* [Text under study]:
┌──
FIG. 20 is a block diagram illustrating the entire inference unit in Embodiment 3.
The test data storage unit 301 stores test data (image) for inference.
The test data generation unit 31 performs semantic segmentation using the automatic masking learnt weight 22 to generate a masked test data 32.
The neural network definition 302 and the learnt weight 303 are the same as the inference unit in Embodiment 1.
FIG. 21 is a block diagram illustrating an example of the test data generation unit 31 in Embodiment 3.
The test data generation unit 31 receives test data (image) 33 from the test data storage unit 301, performs semantic segmentation using the automatic masking learnt weight 22, and outputs the masked test data 32.
A masking algorithm 35 is the same as the masking algorithm 18 in the masking processing unit in Embodiment 1.
A masked image generation unit 36 is the same as the masked image generation unit 19 in the masking processing unit in Embodiment 1.
FIG. 22 is a flow chart illustrating the flow of processing of the test data generation unit 31 in Embodiment 3. Referring to FIG. 21, the flow of processing of the test data generation unit 31 will be described below.
In step S801, the deep learning inference unit 304 receives the inputted test data (image) 33 in the test data storage unit 301, and performs semantic segmentation to generate a mask area bitmap set 34, and outputs the generated mask area bitmap set 34 to the masked image generation unit 36.
In step S802, the masked image generation unit 36 masks all mask areas of the test data according to the masking algorithm 35 inputted by the operator, and outputs the masked test data 32. After S802, processing is terminated.
As in the same manner as in Embodiment 1, the image processing apparatus in Embodiment 3 could recognize the target that could not be recognized without using the image processing apparatus in Embodiment 3 at the same level as in Embodiment 1.

Embodiment 4

An image processing apparatus in Embodiment 4 is the same as the image processing apparatus in Embodiment 3 except that, when masked test data generated by the test data generation unit 31 has a plurality of masks, only some of the masks are masked to further generate masked test data.
Here, the masked test data is test data masked at one or more areas.
To selectively remove some of multiple masks of the masked test data, for example, some masks may be selected from the masked test data by random processing using random numbers.
As in the same manner as Embodiment 1, the image processing apparatus in Embodiment 4 could recognize the target that could not be recognized without using the image processing apparatus in Embodiment 4, with a higher recognition rate than Embodiment 3.

Embodiment 5

An in Embodiment 5 is the same as the image processing apparatus in Embodiment 3 except that a target to be inferred by the inference unit is streaming moving-image, and inference is performed in real time and/or non-real time. Thus, the same elements are given the same reference numerals and description thereof is omitted.
In Embodiment 5, in the inference unit 300 in Embodiment 3, the test data storage unit 301 is changed for streaming moving-image. Thus, for example, in the case where inference processing in deep learning does not have to be executed in real time, an inference trigger control mechanism is provided.
FIG. 23 is a block diagram illustrating an example of the entire inference unit of the image processing apparatus in Embodiment 5.
An inference trigger control mode 41 is a parameter assigned by the operator, and specifies a trigger for inference of periodical event as follows, and issues it to an inference control unit 43.

- All frames
- Regular interval
- Depend on inference event generation unit

An inference event generation unit 42 issues an irregular event, a pattern of which the operator of a sensor or the like may not describe, to the inference control unit 43 based on sensor information. Examples of the event include opening/closing of a door and passage of a walking person.
The inference control unit 43 obtains a latest frame from a streaming moving-image output source 44 at a timing of the inference trigger control mode 41 or the inference event generation unit 42, and outputs the frame as a test image to the same inference unit 300 as the inference unit 300 in Embodiment 3.
└──
According to the text on the image processing apparatus, from where does the inference control unit 43 obtain a latest frame?

* [Extracted data]:
┌──
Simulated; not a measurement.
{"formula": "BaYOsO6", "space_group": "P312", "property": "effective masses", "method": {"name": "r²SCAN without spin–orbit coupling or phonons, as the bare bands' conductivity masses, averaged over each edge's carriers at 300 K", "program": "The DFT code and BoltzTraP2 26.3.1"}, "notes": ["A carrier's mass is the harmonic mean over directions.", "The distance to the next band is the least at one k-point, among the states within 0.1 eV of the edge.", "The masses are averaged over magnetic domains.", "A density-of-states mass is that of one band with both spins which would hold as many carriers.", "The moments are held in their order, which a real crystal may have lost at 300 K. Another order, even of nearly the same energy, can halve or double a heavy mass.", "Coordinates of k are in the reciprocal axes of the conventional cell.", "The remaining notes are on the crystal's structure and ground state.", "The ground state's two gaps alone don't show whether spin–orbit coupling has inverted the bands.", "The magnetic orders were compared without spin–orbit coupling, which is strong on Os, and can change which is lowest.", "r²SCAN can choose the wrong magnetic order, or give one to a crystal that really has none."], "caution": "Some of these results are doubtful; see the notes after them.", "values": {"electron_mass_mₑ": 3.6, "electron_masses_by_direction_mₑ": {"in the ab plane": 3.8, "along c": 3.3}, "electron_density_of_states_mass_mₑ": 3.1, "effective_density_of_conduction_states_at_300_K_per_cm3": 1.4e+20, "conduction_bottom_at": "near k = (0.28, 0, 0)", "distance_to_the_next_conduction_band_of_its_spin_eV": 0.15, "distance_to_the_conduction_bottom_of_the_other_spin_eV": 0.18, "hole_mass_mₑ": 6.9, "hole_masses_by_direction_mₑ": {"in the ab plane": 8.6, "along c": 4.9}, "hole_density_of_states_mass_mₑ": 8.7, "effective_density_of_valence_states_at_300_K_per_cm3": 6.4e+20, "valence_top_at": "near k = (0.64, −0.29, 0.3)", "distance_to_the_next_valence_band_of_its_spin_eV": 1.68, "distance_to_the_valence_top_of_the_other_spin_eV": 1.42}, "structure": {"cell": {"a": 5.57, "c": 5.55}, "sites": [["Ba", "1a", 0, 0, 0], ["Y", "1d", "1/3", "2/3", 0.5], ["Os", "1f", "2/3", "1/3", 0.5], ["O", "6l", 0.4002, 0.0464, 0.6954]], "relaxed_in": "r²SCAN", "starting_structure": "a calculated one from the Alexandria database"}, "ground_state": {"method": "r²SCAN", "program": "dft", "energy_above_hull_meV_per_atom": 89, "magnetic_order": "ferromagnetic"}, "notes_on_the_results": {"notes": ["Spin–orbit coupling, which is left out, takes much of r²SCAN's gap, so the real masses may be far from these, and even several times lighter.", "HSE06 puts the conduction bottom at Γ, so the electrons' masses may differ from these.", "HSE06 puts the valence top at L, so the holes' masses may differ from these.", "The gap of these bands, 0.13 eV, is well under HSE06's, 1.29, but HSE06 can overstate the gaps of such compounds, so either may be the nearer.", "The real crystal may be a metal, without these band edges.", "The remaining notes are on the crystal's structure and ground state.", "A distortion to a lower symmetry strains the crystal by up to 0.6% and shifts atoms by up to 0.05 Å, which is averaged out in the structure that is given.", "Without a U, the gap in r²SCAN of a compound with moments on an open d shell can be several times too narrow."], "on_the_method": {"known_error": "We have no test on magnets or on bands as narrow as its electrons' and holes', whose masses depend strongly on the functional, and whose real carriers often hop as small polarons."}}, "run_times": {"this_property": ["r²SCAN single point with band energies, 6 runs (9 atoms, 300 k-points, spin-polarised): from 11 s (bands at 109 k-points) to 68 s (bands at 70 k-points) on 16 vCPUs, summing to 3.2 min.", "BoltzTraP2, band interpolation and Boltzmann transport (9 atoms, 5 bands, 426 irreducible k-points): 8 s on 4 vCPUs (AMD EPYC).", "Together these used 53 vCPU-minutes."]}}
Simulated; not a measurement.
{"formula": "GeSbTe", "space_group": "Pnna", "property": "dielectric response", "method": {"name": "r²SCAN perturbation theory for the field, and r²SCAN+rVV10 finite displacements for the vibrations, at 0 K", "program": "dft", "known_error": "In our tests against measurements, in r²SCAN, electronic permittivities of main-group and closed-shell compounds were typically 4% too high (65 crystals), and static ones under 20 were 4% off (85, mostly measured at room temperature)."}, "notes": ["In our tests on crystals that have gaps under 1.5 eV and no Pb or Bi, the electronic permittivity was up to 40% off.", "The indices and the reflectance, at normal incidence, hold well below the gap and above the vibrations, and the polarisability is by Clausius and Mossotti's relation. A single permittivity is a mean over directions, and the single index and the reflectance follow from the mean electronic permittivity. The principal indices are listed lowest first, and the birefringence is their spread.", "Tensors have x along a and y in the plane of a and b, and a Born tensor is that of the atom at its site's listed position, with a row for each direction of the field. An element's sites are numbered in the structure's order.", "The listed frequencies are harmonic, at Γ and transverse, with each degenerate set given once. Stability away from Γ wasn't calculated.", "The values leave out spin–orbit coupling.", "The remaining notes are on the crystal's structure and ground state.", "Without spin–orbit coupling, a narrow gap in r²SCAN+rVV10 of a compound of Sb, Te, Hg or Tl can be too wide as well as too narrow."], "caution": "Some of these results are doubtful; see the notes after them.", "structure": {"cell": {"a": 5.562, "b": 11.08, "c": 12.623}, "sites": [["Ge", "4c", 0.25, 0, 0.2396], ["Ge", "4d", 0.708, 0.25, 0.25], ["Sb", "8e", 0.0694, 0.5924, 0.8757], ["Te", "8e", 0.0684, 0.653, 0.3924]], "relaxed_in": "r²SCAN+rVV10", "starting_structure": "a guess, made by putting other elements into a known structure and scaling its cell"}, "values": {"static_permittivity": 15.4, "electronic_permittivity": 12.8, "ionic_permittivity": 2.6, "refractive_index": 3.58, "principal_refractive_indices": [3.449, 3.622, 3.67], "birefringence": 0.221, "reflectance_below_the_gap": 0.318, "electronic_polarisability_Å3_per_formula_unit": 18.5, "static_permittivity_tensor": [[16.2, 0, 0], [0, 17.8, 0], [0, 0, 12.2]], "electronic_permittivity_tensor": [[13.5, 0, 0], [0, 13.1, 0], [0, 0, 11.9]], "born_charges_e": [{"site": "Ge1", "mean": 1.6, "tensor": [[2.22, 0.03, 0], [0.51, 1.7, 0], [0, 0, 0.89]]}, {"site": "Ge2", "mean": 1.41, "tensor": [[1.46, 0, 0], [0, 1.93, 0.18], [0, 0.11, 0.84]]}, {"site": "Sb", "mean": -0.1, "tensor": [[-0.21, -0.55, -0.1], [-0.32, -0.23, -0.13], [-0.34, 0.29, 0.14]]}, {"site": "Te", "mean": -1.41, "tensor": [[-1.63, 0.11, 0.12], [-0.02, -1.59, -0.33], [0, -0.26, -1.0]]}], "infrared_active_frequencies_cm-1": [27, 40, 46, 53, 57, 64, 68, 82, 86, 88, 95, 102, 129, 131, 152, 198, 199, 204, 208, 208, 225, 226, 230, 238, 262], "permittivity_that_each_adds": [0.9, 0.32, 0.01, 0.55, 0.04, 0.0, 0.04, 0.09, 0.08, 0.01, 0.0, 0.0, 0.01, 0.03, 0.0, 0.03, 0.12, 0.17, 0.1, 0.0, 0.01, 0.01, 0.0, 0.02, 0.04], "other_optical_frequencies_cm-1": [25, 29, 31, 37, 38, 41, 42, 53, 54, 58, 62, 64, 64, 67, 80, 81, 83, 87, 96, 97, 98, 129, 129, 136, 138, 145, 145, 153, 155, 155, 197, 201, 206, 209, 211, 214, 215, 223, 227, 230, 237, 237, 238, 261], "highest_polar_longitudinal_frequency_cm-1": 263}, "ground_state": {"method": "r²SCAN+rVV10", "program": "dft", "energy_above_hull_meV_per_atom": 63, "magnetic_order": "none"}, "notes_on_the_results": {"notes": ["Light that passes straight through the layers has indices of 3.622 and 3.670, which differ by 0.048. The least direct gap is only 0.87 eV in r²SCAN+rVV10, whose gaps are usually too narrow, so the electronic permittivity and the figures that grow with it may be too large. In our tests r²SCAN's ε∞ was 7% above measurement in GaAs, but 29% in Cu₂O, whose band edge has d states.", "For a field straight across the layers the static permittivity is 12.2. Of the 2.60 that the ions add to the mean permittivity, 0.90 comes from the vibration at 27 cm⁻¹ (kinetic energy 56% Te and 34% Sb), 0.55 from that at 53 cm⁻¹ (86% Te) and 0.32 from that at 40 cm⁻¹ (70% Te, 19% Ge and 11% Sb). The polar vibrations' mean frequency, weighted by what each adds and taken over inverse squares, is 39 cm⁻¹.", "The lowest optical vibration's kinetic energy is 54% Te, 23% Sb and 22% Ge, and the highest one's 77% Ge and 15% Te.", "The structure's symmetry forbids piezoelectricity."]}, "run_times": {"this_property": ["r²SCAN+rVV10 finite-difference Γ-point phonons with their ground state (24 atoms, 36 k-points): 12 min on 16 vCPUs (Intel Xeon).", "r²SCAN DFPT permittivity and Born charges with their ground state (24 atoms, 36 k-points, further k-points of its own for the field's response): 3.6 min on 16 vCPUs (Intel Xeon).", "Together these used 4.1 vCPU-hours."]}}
└──
┌──
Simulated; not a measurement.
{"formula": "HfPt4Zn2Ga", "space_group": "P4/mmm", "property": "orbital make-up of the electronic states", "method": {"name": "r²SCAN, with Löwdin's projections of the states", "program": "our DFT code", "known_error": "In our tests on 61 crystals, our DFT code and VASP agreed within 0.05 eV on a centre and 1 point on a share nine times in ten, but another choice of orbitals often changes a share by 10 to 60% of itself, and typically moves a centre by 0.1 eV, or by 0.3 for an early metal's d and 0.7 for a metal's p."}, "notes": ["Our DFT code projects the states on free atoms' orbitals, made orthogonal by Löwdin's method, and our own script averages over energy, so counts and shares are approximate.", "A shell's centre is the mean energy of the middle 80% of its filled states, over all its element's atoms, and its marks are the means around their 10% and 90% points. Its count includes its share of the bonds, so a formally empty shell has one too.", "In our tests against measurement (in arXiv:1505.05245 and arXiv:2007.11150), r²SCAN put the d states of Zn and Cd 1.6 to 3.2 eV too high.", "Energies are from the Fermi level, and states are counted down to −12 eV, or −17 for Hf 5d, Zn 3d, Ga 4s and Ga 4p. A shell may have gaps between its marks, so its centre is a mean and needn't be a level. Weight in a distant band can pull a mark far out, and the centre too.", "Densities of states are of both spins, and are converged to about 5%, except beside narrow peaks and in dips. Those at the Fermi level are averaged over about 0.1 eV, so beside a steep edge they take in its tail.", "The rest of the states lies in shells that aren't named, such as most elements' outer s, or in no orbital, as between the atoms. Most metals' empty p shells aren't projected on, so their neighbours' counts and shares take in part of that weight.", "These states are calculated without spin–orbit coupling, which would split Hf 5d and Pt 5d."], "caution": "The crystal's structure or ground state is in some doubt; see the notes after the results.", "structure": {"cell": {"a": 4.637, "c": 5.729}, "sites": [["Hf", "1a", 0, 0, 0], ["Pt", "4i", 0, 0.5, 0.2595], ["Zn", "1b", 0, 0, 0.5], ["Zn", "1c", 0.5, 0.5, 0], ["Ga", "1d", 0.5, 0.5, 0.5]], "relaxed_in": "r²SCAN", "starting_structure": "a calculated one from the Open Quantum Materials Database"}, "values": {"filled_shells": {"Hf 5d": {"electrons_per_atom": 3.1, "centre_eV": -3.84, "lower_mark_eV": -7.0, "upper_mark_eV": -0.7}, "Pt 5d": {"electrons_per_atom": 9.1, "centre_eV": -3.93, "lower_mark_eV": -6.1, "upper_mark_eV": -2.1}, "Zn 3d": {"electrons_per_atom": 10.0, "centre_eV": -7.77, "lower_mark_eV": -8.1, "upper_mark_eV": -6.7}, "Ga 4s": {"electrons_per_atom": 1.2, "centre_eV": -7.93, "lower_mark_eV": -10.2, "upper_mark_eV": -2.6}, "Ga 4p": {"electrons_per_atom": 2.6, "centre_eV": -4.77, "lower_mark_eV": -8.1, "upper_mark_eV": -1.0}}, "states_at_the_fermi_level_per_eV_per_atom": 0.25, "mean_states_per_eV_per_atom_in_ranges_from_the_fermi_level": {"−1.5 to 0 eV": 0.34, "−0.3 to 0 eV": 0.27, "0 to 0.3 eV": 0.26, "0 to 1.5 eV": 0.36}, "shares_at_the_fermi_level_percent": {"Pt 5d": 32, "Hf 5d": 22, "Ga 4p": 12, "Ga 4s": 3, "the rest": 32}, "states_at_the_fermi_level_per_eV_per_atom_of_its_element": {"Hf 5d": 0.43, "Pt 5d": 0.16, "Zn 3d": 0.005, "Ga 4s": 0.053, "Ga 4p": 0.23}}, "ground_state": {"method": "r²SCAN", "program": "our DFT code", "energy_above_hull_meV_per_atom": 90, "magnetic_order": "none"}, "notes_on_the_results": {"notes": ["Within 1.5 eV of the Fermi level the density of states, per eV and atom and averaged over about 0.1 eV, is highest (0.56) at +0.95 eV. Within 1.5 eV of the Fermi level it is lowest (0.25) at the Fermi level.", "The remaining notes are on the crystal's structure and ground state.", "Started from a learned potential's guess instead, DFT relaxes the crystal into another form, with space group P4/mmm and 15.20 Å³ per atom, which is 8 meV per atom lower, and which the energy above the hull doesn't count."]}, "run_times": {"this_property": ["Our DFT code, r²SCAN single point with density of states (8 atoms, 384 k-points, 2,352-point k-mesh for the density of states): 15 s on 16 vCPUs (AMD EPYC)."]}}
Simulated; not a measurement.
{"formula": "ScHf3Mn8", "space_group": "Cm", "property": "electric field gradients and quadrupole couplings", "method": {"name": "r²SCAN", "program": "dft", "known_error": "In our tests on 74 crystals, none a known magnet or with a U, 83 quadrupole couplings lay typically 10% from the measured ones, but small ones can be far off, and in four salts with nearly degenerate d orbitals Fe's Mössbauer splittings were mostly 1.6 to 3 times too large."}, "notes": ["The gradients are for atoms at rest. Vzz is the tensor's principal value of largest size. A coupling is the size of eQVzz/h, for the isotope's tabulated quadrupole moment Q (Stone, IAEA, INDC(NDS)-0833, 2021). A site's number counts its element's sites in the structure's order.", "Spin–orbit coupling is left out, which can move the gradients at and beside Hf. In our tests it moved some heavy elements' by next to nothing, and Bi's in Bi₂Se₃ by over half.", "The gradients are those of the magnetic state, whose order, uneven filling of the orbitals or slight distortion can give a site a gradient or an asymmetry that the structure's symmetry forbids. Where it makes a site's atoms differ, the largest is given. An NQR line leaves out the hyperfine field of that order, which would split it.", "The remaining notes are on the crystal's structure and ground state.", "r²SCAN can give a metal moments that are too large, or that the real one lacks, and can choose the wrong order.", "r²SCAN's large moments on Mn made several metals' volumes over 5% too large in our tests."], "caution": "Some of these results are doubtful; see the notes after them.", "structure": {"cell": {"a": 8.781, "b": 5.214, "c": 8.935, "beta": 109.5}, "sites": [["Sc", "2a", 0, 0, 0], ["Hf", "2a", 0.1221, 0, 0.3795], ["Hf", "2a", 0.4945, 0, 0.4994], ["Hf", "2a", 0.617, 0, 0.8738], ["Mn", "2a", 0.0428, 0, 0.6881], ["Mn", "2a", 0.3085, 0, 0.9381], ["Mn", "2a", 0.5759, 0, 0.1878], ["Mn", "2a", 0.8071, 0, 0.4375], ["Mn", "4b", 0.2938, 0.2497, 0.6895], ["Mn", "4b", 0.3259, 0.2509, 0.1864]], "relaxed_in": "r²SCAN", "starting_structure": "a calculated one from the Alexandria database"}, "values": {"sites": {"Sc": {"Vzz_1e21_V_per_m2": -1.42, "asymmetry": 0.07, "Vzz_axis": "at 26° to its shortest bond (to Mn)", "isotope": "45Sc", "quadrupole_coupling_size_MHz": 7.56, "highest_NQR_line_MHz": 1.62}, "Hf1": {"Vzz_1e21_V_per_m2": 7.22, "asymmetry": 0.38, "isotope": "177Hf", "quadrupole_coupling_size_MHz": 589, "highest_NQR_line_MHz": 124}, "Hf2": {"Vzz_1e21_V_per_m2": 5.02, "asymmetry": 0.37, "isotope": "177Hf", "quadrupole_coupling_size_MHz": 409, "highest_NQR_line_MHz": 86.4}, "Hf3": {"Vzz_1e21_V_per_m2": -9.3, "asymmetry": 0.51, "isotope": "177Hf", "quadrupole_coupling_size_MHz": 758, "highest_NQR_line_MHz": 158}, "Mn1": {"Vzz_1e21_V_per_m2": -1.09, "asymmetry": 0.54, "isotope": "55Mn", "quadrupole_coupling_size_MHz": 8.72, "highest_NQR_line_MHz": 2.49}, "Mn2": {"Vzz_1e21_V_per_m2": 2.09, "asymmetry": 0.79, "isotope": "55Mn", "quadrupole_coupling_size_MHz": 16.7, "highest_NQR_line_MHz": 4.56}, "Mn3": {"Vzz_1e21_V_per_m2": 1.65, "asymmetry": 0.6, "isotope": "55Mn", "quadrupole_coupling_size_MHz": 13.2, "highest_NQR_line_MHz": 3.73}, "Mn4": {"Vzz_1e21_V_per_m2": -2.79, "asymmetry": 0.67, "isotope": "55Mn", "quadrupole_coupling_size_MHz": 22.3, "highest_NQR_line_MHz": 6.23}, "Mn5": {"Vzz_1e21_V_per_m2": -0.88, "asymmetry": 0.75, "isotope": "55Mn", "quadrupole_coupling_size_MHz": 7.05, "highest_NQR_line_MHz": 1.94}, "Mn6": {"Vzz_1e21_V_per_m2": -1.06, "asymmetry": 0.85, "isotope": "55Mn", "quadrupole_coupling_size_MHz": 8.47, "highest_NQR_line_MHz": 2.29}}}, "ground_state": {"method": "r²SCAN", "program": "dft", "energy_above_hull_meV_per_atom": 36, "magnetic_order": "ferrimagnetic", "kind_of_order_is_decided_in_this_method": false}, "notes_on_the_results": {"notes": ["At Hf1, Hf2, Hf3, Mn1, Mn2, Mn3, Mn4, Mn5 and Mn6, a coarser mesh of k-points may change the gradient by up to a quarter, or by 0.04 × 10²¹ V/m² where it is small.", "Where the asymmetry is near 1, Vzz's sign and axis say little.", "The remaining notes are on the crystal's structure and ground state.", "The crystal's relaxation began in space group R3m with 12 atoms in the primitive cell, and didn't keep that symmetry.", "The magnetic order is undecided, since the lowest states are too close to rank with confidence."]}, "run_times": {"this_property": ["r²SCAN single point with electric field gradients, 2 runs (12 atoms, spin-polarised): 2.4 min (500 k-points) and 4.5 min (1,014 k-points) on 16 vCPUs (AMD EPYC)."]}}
└──
* [Exercise response]: From a streaming moving-image output source 44.